Sparse storage for growable axes #235

nsmith- · 2019-11-21T16:05:58Z

Copy of part 7 of #214

About categorical axes, it looks like the storage contains the outer product of growable categories:

h = bh.histogram(
  bh.axis.category([''], growth=True),
  bh.axis.category([''], growth=True),
  bh.axis.category([''], growth=True),
  bh.axis.regular(60, 60, 120),
)
h.fill(
  ['dataset1', 'dataset2', 'dataset2'],
  ['region1', 'region1', 'region2'],
  ['', '', 'JESup'],
  [90., 86., 92.],
)
import pickle
len(pickle.dumps(h))

returns 9290 (787 empty), while for comparison,

import coffea.hist as hist
h = hist.Hist('events',
  hist.Cat('dataset', ''),
  hist.Cat('region', ''),
  hist.Cat('systematic', ''),
  hist.Bin('mass', '', 60, 60, 120),
)
h.fill(dataset='dataset1', region='region1', systematic='', mass=90.)
h.fill(dataset='dataset2', region='region1', systematic='', mass=86.)
h.fill(dataset='dataset2', region='region2', systematic='JESup', mass=92.)
len(pickle.dumps(h))

returns 4898 (2880 empty).
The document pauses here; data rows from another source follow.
According to r²SCAN+U, Bi₃FeO₇ (space group P2₁) (at 300 K) has a 50% quantile of the κL-weighted phonon frequency distribution of 35 cm⁻¹ and a 90% quantile of the κL-weighted phonon frequency distribution of 142 cm⁻¹.

At the r²SCAN+U level, CoFeCrO₄ (space group Imma) (at 300 K) shows a 50% quantile of the κL-weighted phonon frequency distribution of 76 cm⁻¹ and a 90% quantile of the κL-weighted phonon frequency distribution of 217 cm⁻¹.

According to r²SCAN+rVV10, TlErTe2 (space group R-3m) (at 300 K) has a 50% quantile of the κL-weighted phonon frequency distribution of 29 cm⁻¹ and a 90% quantile of the κL-weighted phonon frequency distribution of 104 cm⁻¹.

At the DFT (r2SCAN) level, α-LiAlO2 (space group R-3m) (at 300 K) shows a 50% quantile of the κL-weighted phonon frequency distribution of 212 cm⁻¹ and a 90% quantile of the κL-weighted phonon frequency distribution of 472 cm⁻¹.

At the r²SCAN+U level, NiRhAsO₆ (space group P3̄1c) (at 300 K) shows a 50% quantile of the κL-weighted phonon frequency distribution of 84 cm⁻¹ and a 90% quantile of the κL-weighted phonon frequency distribution of 205 cm⁻¹.

At the r²SCAN+U level, V₂O₃F (space group Imma) (at 600 K) shows a 50% quantile of the κL-weighted phonon frequency distribution of 112 cm⁻¹ and a 90% quantile of the κL-weighted phonon frequency distribution of 329 cm⁻¹.

At the r²SCAN+rVV10 level, MgGa2Te2Se2 (space group P1) (at 600 K) shows a 50% quantile of the κL-weighted phonon frequency distribution of 33 cm⁻¹ and a 90% quantile of the κL-weighted phonon frequency distribution of 75 cm⁻¹.

At the r²SCAN+rVV10 level, NaErCl₄ (space group P2/c) (at 300 K) shows a 50% quantile of the κL-weighted phonon frequency distribution of 26 cm⁻¹ and a 90% quantile of the κL-weighted phonon frequency distribution of 101 cm⁻¹.

According to DFT (r2SCAN), CuZn₂AlSe₄ (space group I4̄2m) (at 600 K) has a 50% quantile of the κL-weighted phonon frequency distribution of 38 cm⁻¹ and a 90% quantile of the κL-weighted phonon frequency distribution of 77 cm⁻¹.

At the r²SCAN+U level, MnSeO₃ (space group P2₁/c) (at 300 K) shows a 50% quantile of the κL-weighted phonon frequency distribution of 32 cm⁻¹ and a 90% quantile of the κL-weighted phonon frequency distribution of 166 cm⁻¹.

According to DFT (r2SCAN), Cu₂Ga₂SeS₃ (space group C2) (at 300 K) has a 50% quantile of the κL-weighted phonon frequency distribution of 36 cm⁻¹ and a 90% quantile of the κL-weighted phonon frequency distribution of 65 cm⁻¹.

According to DFT (r2SCAN), InGa2N3 (space group Cc) (at 600 K) has a 50% quantile of the κL-weighted phonon frequency distribution of 82 cm⁻¹ and a 90% quantile of the κL-weighted phonon frequency distribution of 204 cm⁻¹.

At the r²SCAN+rVV10 level, Ag₃TaSe₃S (space group R3m) (at 300 K) shows a 50% quantile of the κL-weighted phonon frequency distribution of 20 cm⁻¹ and a 90% quantile of the κL-weighted phonon frequency distribution of 45 cm⁻¹.

According to DFT (r2SCAN), phenacite-type Li₂WO₄ (at 300 K) has a 50% quantile of the κL-weighted phonon frequency distribution of 35 cm⁻¹ and a 90% quantile of the κL-weighted phonon frequency distribution of 86 cm⁻¹.

According to DFT (r2SCAN), La2CuInS5 (space group Cmc21) (at 300 K) has a 50% quantile of the κL-weighted phonon frequency distribution of 42 cm⁻¹ and a 90% quantile of the κL-weighted phonon frequency distribution of 108 cm⁻¹.

At the r²SCAN+U level, La₄NiCo₃O₁₂ (space group P1̄) (at 600 K) shows a 50% quantile of the κL-weighted phonon frequency distribution of 64 cm⁻¹ and a 90% quantile of the κL-weighted phonon frequency distribution of 288 cm⁻¹.

At the r²SCAN+U level, CrMoF₆ (space group R3̄) (at 300 K) shows a 50% quantile of the κL-weighted phonon frequency distribution of 65 cm⁻¹ and a 90% quantile of the κL-weighted phonon frequency distribution of 179 cm⁻¹.

At the DFT (r2SCAN) level, BiRuO₄ (space group Pc) (at 600 K) shows a 50% quantile of the κL-weighted phonon frequency distribution of 54 cm⁻¹ and a 90% quantile of the κL-weighted phonon frequency distribution of 307 cm⁻¹.

At the DFT (r2SCAN) level, CaTeO₃ (space group P2₁) (at 300 K) shows a 50% quantile of the κL-weighted phonon frequency distribution of 28 cm⁻¹ and a 90% quantile of the κL-weighted phonon frequency distribution of 94 cm⁻¹.

At the DFT (r2SCAN) level, DyPtSb (space group F4̄3m) (at 300 K) shows a 50% quantile of the κL-weighted phonon frequency distribution of 53 cm⁻¹ and a 90% quantile of the κL-weighted phonon frequency distribution of 132 cm⁻¹.

According to DFT (r2SCAN), TiGeO₄ (space group Cmmm) (at 300 K) has a 50% quantile of the κL-weighted phonon frequency distribution of 133 cm⁻¹ and a 90% quantile of the κL-weighted phonon frequency distribution of 328 cm⁻¹.

At the DFT (r2SCAN) level, Cr3Se3S (space group Cm) (at 600 K) shows a 50% quantile of the κL-weighted phonon frequency distribution of 65 cm⁻¹ and a 90% quantile of the κL-weighted phonon frequency distribution of 130 cm⁻¹.

At the DFT (r2SCAN) level, Yb2Ge2O7 (space group Fd-3m) (at 600 K) shows a 50% quantile of the κL-weighted phonon frequency distribution of 61 cm⁻¹ and a 90% quantile of the κL-weighted phonon frequency distribution of 246 cm⁻¹.

According to r²SCAN+U, SrMnSbO₆ (space group P312) (at 600 K) has a 50% quantile of the κL-weighted phonon frequency distribution of 62 cm⁻¹ and a 90% quantile of the κL-weighted phonon frequency distribution of 158 cm⁻¹.

According to DFT (r2SCAN), SrS2 (space group I4/mcm) (at 300 K) has a 50% quantile of the κL-weighted phonon frequency distribution of 71 cm⁻¹ and a 90% quantile of the κL-weighted phonon frequency distribution of 141 cm⁻¹.

At the r²SCAN+U level, Sr₆FeIr₂O₁₂ (space group C2/m) (at 300 K) shows a 50% quantile of the κL-weighted phonon frequency distribution of 56 cm⁻¹ and a 90% quantile of the κL-weighted phonon frequency distribution of 166 cm⁻¹.

At the DFT (r2SCAN) level, D011 NiAl₃ (at 300 K) shows a 50% quantile of the κL-weighted phonon frequency distribution of 79 cm⁻¹ and a 90% quantile of the κL-weighted phonon frequency distribution of 202 cm⁻¹.

According to DFT (r2SCAN), SrRuVO₆ (space group P3) (at 600 K) has a 50% quantile of the κL-weighted phonon frequency distribution of 61 cm⁻¹ and a 90% quantile of the κL-weighted phonon frequency distribution of 176 cm⁻¹.

At the DFT (r2SCAN) level, Er2OS2 (space group P21/c) (at 600 K) shows a 50% quantile of the κL-weighted phonon frequency distribution of 44 cm⁻¹ and a 90% quantile of the κL-weighted phonon frequency distribution of 137 cm⁻¹.

According to r²SCAN+U, LiFeSi₂O₆ (space group P2₁/c) (at 300 K) has a 50% quantile of the κL-weighted phonon frequency distribution of 85 cm⁻¹ and a 90% quantile of the κL-weighted phonon frequency distribution of 273 cm⁻¹.

At the DFT (r2SCAN) level, wolframite-type GaNbO₄ (at 600 K) shows a 50% quantile of the κL-weighted phonon frequency distribution of 89 cm⁻¹ and a 90% quantile of the κL-weighted phonon frequency distribution of 328 cm⁻¹.

At the DFT (r2SCAN) level, ErMoO4F (space group P21/c) (at 300 K) shows a 50% quantile of the κL-weighted phonon frequency distribution of 44 cm⁻¹ and a 90% quantile of the κL-weighted phonon frequency distribution of 218 cm⁻¹.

Coffea histograms have a fair bit of pickling overhead compared to boost, but the sparseness catches up.
Is there a way to request sparse bin storage here?

Comment from @HDembinski

Sparse storages are implemented in boost::histogram (C++), but currently there are no wrappers in boost-histogram (Python wrapper). Histograms with sparse storage are neither performant nor memory efficient. A sparse storage needs lots of memory overhead for each cell that is filled and cell lookup is much slower, too. Not everything that sounds good in theory also works well in practice. Could you run your coffea histogram with sparse storage against boost-histogram with dense storage on a realistic data set?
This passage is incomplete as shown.